Land invaders blast government for delays over site

Residents of an informal settlement erected shacks at Merry Farm, a piece of land in Lenasia South, resulting in violent clashes with Ennerdale residents at the weekend. / SANDILE NDLOVU
Residents of an informal settlement erected shacks at Merry Farm, a piece of land in Lenasia South, resulting in violent clashes with Ennerdale residents at the weekend. / SANDILE NDLOVU

The government had eyes on a piece of land that is at the centre of violent clashes between residents in Lenasia South, south of Johannesburg.

The owner of Merry Farm, Christian Merry, 52, yesterday told SowetanLIVE that the government initially approached him to buy the land.

"About seven years ago, the government contacted me about buying this land for low-cost housing. But they didn't buy it and it's still under my family's name," Merry said.

He said he had no problem with selling and was waiting for the government to approach him.

"We don't use that land anymore. It was a diary farm until my father got ill and passed on. We then left it as it was, but gave a small portion to some of the people who worked on the farm with him while the bigger part was left vacant," Merry said.
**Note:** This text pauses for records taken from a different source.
Relaxed point defects in Sr3Sn2Se5 (C2/m)

Each is one defect in a periodic cell, named by the atoms that it adds and removes. Nearby atoms may have rearranged, and its site needn't be the most stable one. Unless it was free, the lattice is the bulk crystal's, which may come from another functional.

One Se vacancy (Se29Sn12Sr18), relaxed in r2SCAN+rVV10:
59
Lattice="10.0785 0 -7.113 21.413 10.883 -7.1127 21.413 -10.883 -7.1127" pbc="T T T"
Sr 44.062 -2.135 -17.764
Sr 44.098 2.268 -17.817
Se 41.537 2.253 -16.062
Se 37.75 -4.453 -15.994
Se 41.551 -2.164 -15.969
Se 37.744 0.123 -16.018
Se 37.824 4.267 -15.978
Sn 38.872 2.148 -14.31
Sr 31.479 -6.511 -14.198
Sr 35.229 -4.356 -14.225
Sr 35.25 -0.046 -14.221
Sr 35.291 4.366 -14.208
Sn 39.22 -2.243 -14.128
Se 29.026 -2.156 -12.482
Se 32.727 0.057 -12.465
Se 36.567 2.138 -12.5
Se 32.707 4.332 -12.508
Se 28.96 6.584 -12.549
Se 28.965 10.779 -12.466
Se 28.982 -6.493 -12.353
Se 36.512 -2.257 -12.393
Se 32.773 -4.389 -12.342
Se 28.898 2.289 -12.347
Sn 23.016 4.575 -10.867
Sn 26.091 6.331 -10.884
Sn 22.617 -4.228 -10.702
Sr 22.665 -0.024 -10.664
Sr 30.213 0.03 -10.668
Sr 26.337 2.241 -10.669
Sn 26.59 -6.545 -10.572
Sn 30.302 -4.53 -10.639
Sr 26.52 -2.222 -10.642
Sn 30.194 4.269 -10.63
Se 16.384 2.244 -8.956
Se 23.974 6.467 -9.045
Se 23.919 -2.25 -8.934
Se 20.178 -0.061 -8.85
Se 20.112 4.343 -8.914
Se 23.972 -10.717 -8.829
Se 23.969 -6.593 -8.804
Se 20.209 -4.314 -8.846
Se 16.379 -2.091 -8.751
Se 23.874 2.17 -8.822
Sn 13.626 2.205 -7.163
Sn 21.53 2.26 -7.156
Sr 21.424 6.497 -7.166
Sr 17.638 -4.359 -7.11
Sn 21.291 -2.135 -7.118
Sr 17.662 0.075 -7.077
Sr 17.682 4.377 -7.14
Sr 21.402 10.871 -7.109
Sn 14.125 -2.15 -7.034
Se 15.09 -4.268 -5.363
Se 11.37 2.138 -5.414
Se 11.331 -2.259 -5.259
Se 15.118 -0.087 -5.326
Sr 8.861 2.163 -3.58
Sr 8.761 -2.265 -3.515
Sr 5.06 -0.022 -3.543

However, Gauteng human settlements MEC Lebogang Maile said he was not aware of a decision to buy the land from Merry. He said it would have to consider a number of factors and that processes would have to be followed.
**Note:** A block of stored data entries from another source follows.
Relaxed structures: ZrPtSi

The amount of Ti in ZrPtSi was varied, by putting it in place of one Zr atom in cells of 24 and 12 atoms. In each cell the atoms and the lattice relaxed.

Ti substituting for Zr in ZrPtSi (Pnma), 12.5% Ti, relaxed in PBE (VASP):
24
Lattice="-6.6221 -3.9134 -0.0061 6.6221 -3.9134 0.0061 0.007 -3.9134 7.5794" pbc="T T T"
Pt -2.342 -4.891 0.483
Pt 4.28 -4.892 0.489
Si -4.91 -4.922 0.93
Si 1.712 -4.861 0.936
Zr -0.169 -6.848 1.35
Ti -0.163 -2.935 1.343
Zr -3.471 -6.848 2.441
Zr 3.158 -6.848 2.426
Si -1.54 -4.872 2.84
Si 5.082 -4.911 2.846
Pt 0.967 -8.82 3.293
Pt 0.967 -4.876 3.293
Pt -0.972 -6.848 4.285
Pt -0.956 -2.935 4.266
Si -5.054 -6.848 4.726
Si 1.566 -6.848 4.697
Zr -3.137 -4.897 5.131
Zr 3.485 -4.886 5.137
Zr 0.171 -8.794 6.241
Zr 0.171 -4.903 6.241
Si -1.72 -6.848 6.706
Si 4.888 -6.848 6.652
Pt -4.273 -6.848 7.105
Pt 2.346 -6.848 7.096

Ti substituting for Zr in ZrPtSi (Pnma), 25% Ti, relaxed in PBE (VASP):
12
Lattice="0 -3.8966 0 -6.5924 0 -0.0092 -0.0106 0 -7.5573" pbc="T T T"
Pt -2.339 -0.974 -7.074
Si -4.933 -0.974 -6.621
Ti -0.177 -2.922 -6.223
Zr -3.459 -2.922 -5.141
Si -1.518 -0.974 -4.752
Pt -5.642 -0.974 -4.285
Pt -0.967 -2.922 -3.299
Si -5.041 -2.922 -2.867
Zr -3.12 -0.974 -2.45
Zr -6.433 -0.974 -1.328
Si -1.719 -2.922 -0.881
Pt -4.27 -2.922 -0.478

Ti substituting for Zr in ZrPtSi (Pnma), 25% Ti, relaxed in r2SCAN (VASP):
12
Lattice="0 -3.8839 0 -6.5743 0 -0.0096 -0.0111 0 -7.5109" pbc="T T T"
Pt -2.336 -0.971 -7.029
Si -4.915 -0.971 -6.583
Ti -0.171 -2.913 -6.182
Zr -3.443 -2.913 -5.111
Si -1.511 -0.971 -4.721
Pt -5.633 -0.971 -4.266
Pt -0.961 -2.913 -3.271
Si -5.032 -2.913 -2.854
Zr -3.118 -0.971 -2.436
Zr -6.42 -0.971 -1.321
Si -1.719 -2.913 -0.869
Pt -4.255 -2.913 -0.479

Merry said he was shocked when he saw on the news that the land had been illegally occupied.

Ennerdale and Lenasia South residents clashed with the invaders at the weekend, demanding that they vacate the area as their presence devalued their properties.

Merry said he was six months old when his father bought the land.
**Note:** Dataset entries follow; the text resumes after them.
Relaxed structures: Si2CGe

In Si2CGe, every Si atom was replaced by Sn or Pb. Each began in the structure of Si2CGe, and the atoms and the lattice relaxed within its symmetry.

Si2CGe (R3m), relaxed in HSE06:
{"group": "R3m", "cell": {"a": 3.453, "c": 35.181}, "sites": [["C", "3a", 0, 0, 0.2423], ["C", "3a", 0, 0, 0.5063], ["Ge", "3a", 0, 0, 0.7553], ["Ge", "3a", 0, 0, 0.9919], ["Si", "3a", 0, 0, 0.1886], ["Si", "3a", 0, 0, 0.4525], ["Si", "3a", 0, 0, 0.6888], ["Si", "3a", 0, 0, 0.9244]]}

Sn2CGe (R3m), relaxed in r2SCAN:
{"group": "R3m", "cell": {"a": 3.942, "c": 39.329}, "sites": [["C", "3a", 0, 0, 0.2439], ["C", "3a", 0, 0, 0.5055], ["Ge", "3a", 0, 0, 0.7545], ["Ge", "3a", 0, 0, 0.9936], ["Sn", "3a", 0, 0, 0.188], ["Sn", "3a", 0, 0, 0.4496], ["Sn", "3a", 0, 0, 0.6884], ["Sn", "3a", 0, 0, 0.9264]]}

Sn2CGe (R3m), relaxed in HSE06:
{"group": "R3m", "cell": {"a": 3.925, "c": 39.322}, "sites": [["C", "3a", 0, 0, 0.2438], ["C", "3a", 0, 0, 0.5056], ["Ge", "3a", 0, 0, 0.7545], ["Ge", "3a", 0, 0, 0.9934], ["Sn", "3a", 0, 0, 0.1881], ["Sn", "3a", 0, 0, 0.4498], ["Sn", "3a", 0, 0, 0.6884], ["Sn", "3a", 0, 0, 0.9263]]}

Pb2CGe (R3m), unstable to distortion according to a learned potential, relaxed in r2SCAN:
{"group": "R3m", "cell": {"a": 4.101, "c": 41.322}, "sites": [["C", "3a", 0, 0, 0.2442], ["C", "3a", 0, 0, 0.5053], ["Ge", "3a", 0, 0, 0.7541], ["Ge", "3a", 0, 0, 0.9933], ["Pb", "3a", 0, 0, 0.1881], ["Pb", "3a", 0, 0, 0.4501], ["Pb", "3a", 0, 0, 0.6887], ["Pb", "3a", 0, 0, 0.9262]]}

Pb2CGe (R3m), unstable to distortion according to a learned potential, relaxed in HSE06:
{"group": "R3m", "cell": {"a": 4.081, "c": 41.115}, "sites": [["C", "3a", 0, 0, 0.4949], ["C", "3a", 0, 0, 0.756], ["Ge", "3a", 0, 0, 0.0065], ["Ge", "3a", 0, 0, 0.2458], ["Pb", "3a", 0, 0, 0.0736], ["Pb", "3a", 0, 0, 0.3113], ["Pb", "3a", 0, 0, 0.5501], ["Pb", "3a", 0, 0, 0.8118]]}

Maile said he will set up a task team to find short-term solutions to the problems facing residents in the area, especially on the backdrop of the violent clashes.

"We'll come back and in that meeting, we want to be dealing with the roadmap and what must happen. We've agreed that the problem is complex. It doesn't need simplistic approach."

Lawrence Ntengemntu, a community leader who spearheaded the occupation, said the land was earmarked for development under former Joburg mayor Parks Tau's administration but the development was delayed.

Ntengemntu said the land was to be occupied by residents from Lawley Station and those who were backroom tenants.

"We know who the owner of the land is and we have been in contact with him. He knows about this but said he was waiting for the government to approach him with the right figure so that we could move onto the land," he said.

"But that was taking too long so we decided to erect shacks so that it wouldn't be hijacked by other people."